● **WORK ORDER 1**: According to the text on the 1st law of thermodynamics, what kind of machine is impossible to construct?
● **WORK ORDER 2**: For each statement, please answer yes or no as to whether it agrees with the text on the 1st law of thermodynamics, and quote the words that decide it: (a) The law has direct and absolute proof in its favor. (b) Heat energy is released when 1 mole of liquid H2O is produced from gaseous hydrogen and gaseous oxygen. (c) The amount of energy produced by the same amount of work depends on how the work is done.

● **TEXT**:
This law can be stated in a number of ways:
Energy can neither be created nor be destroyed but one form of energy can be converted to the other.
Or

Whenever energy in one form disappears, an equivalent amount of energy in another form must appear.
Or

Some total energy of system & surroundings taken together remain constant.
Or

The energy of the universe is conserved.

The validity of 1st law:

There is no direct & absolute proof in favor of this law as it is based on human experiences. It is rectified by the full observations:

It is impossible to construct a perpetual motion machine i.e. machine which produces work without the expenditure of energy.

Joule conducted a number of exp regarding the conversion of work into heat; he found that for energy 4.184 of worked one, 1 calorie of heat is produced irreversible of the manner how that work is done.

Moreover, the same amount of work done produces the same amount of energy, irrespective of the manner how that work is done.

Energy is consumed during chemical reaction also.
e.g.: during the electrolysis of 1 mol e of H2O, 286 KJ of electrical energy is consumed i.e.:
H2O (l) + 286.0 KJ mol-1 → H2 (g) + ½ O2 (g)
When 1 mole of liquid H2O is produced from gaseous hydrogen & gaseous oxygen, 286 Kj of heat energy is released.
H2 (g) + ½ O2 (g) → H2O (l) + 286.0 KJ (heat energy)

The mathematical statement of the 1st law of thermodynamics:

Let us consider a system having internal energy U1. Suppose q is the heat supplier to the system. Internal energy increase & becomes U1+q. Now suppose ‘w’ is work done on the system.

● **DATA SHOWN**:

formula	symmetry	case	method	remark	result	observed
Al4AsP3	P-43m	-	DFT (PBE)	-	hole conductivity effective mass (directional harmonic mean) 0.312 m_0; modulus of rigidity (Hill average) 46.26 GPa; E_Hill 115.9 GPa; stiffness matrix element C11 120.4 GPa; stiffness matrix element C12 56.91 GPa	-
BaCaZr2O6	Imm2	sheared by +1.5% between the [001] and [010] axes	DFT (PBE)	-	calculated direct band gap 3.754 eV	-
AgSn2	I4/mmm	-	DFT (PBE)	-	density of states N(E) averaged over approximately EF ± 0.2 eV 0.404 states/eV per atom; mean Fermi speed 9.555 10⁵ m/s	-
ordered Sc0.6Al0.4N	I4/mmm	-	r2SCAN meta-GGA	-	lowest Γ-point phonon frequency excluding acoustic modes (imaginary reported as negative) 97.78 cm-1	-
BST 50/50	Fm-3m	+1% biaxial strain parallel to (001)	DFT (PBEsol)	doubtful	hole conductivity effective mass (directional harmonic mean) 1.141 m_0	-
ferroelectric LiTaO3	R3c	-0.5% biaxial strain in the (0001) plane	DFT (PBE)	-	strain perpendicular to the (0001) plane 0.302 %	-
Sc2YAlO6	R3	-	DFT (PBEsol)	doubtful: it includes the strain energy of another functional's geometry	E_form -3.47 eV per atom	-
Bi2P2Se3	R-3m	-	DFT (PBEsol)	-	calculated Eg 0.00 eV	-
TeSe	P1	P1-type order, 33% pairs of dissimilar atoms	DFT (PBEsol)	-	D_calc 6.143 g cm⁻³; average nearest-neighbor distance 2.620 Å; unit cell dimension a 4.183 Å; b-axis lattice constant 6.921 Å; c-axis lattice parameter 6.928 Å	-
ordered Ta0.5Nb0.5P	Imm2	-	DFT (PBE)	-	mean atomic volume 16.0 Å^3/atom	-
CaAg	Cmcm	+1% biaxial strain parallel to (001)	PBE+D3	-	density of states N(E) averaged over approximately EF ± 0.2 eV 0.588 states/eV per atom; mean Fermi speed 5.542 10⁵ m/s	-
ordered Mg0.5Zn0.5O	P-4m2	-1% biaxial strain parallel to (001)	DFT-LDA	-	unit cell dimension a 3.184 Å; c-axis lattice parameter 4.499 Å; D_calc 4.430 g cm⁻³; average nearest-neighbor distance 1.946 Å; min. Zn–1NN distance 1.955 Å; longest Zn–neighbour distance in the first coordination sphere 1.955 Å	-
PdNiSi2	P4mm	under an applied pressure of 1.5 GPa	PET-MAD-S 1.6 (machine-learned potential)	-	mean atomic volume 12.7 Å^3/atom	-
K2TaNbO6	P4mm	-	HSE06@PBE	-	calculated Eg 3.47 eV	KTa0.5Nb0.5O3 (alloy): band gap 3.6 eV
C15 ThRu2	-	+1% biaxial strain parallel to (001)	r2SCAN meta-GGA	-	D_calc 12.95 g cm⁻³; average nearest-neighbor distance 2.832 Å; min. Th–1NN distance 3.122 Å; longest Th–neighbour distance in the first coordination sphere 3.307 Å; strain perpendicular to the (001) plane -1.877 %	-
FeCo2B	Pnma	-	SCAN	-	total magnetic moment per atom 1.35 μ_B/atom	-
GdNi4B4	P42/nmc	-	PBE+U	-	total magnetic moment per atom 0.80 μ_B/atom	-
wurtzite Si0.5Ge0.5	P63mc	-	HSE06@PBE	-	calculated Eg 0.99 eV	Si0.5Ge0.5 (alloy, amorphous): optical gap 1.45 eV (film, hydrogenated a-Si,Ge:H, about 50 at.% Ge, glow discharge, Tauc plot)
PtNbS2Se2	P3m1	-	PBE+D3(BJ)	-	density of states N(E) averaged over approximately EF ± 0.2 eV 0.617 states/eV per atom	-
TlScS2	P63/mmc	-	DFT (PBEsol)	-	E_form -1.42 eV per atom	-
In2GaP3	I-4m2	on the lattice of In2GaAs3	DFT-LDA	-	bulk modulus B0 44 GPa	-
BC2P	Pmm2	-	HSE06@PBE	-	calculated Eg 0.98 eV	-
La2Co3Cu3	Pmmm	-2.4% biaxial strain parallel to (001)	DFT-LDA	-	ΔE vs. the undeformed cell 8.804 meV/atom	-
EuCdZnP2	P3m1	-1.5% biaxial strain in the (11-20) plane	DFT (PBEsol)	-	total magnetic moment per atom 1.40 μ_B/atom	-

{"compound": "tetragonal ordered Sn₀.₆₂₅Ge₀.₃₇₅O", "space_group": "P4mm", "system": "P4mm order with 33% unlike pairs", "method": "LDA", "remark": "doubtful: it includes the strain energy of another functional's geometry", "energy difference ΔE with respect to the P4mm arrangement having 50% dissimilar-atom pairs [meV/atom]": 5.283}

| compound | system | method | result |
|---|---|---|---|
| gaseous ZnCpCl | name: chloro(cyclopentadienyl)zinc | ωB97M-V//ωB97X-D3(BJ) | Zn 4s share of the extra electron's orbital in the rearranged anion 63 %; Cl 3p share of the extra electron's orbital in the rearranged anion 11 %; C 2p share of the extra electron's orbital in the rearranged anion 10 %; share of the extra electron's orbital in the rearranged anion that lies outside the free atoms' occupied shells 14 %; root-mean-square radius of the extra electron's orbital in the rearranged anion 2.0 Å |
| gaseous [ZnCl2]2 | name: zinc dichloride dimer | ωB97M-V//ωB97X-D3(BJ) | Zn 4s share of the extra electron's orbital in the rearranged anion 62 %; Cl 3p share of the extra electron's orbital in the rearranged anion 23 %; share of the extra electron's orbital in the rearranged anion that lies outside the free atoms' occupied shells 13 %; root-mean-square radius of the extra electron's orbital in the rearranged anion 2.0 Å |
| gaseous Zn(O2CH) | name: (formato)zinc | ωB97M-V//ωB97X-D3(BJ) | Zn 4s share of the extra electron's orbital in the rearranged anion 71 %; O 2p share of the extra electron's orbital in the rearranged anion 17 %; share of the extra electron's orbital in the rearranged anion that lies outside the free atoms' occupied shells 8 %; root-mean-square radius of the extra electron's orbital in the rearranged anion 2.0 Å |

● **RESPONSE BOX 1**: A perpetual motion machine, i.e. a machine which produces work without the expenditure of energy.

● **RESPONSE BOX 2**:
(a) No: "There is no direct & absolute proof in favor of this law".
(b) Yes: "When 1 mole of liquid H2O is produced from gaseous hydrogen & gaseous oxygen, 286 Kj of heat energy is released."
(c) No: "the same amount of work done produces the same amount of energy, irrespective of the manner how that work is done."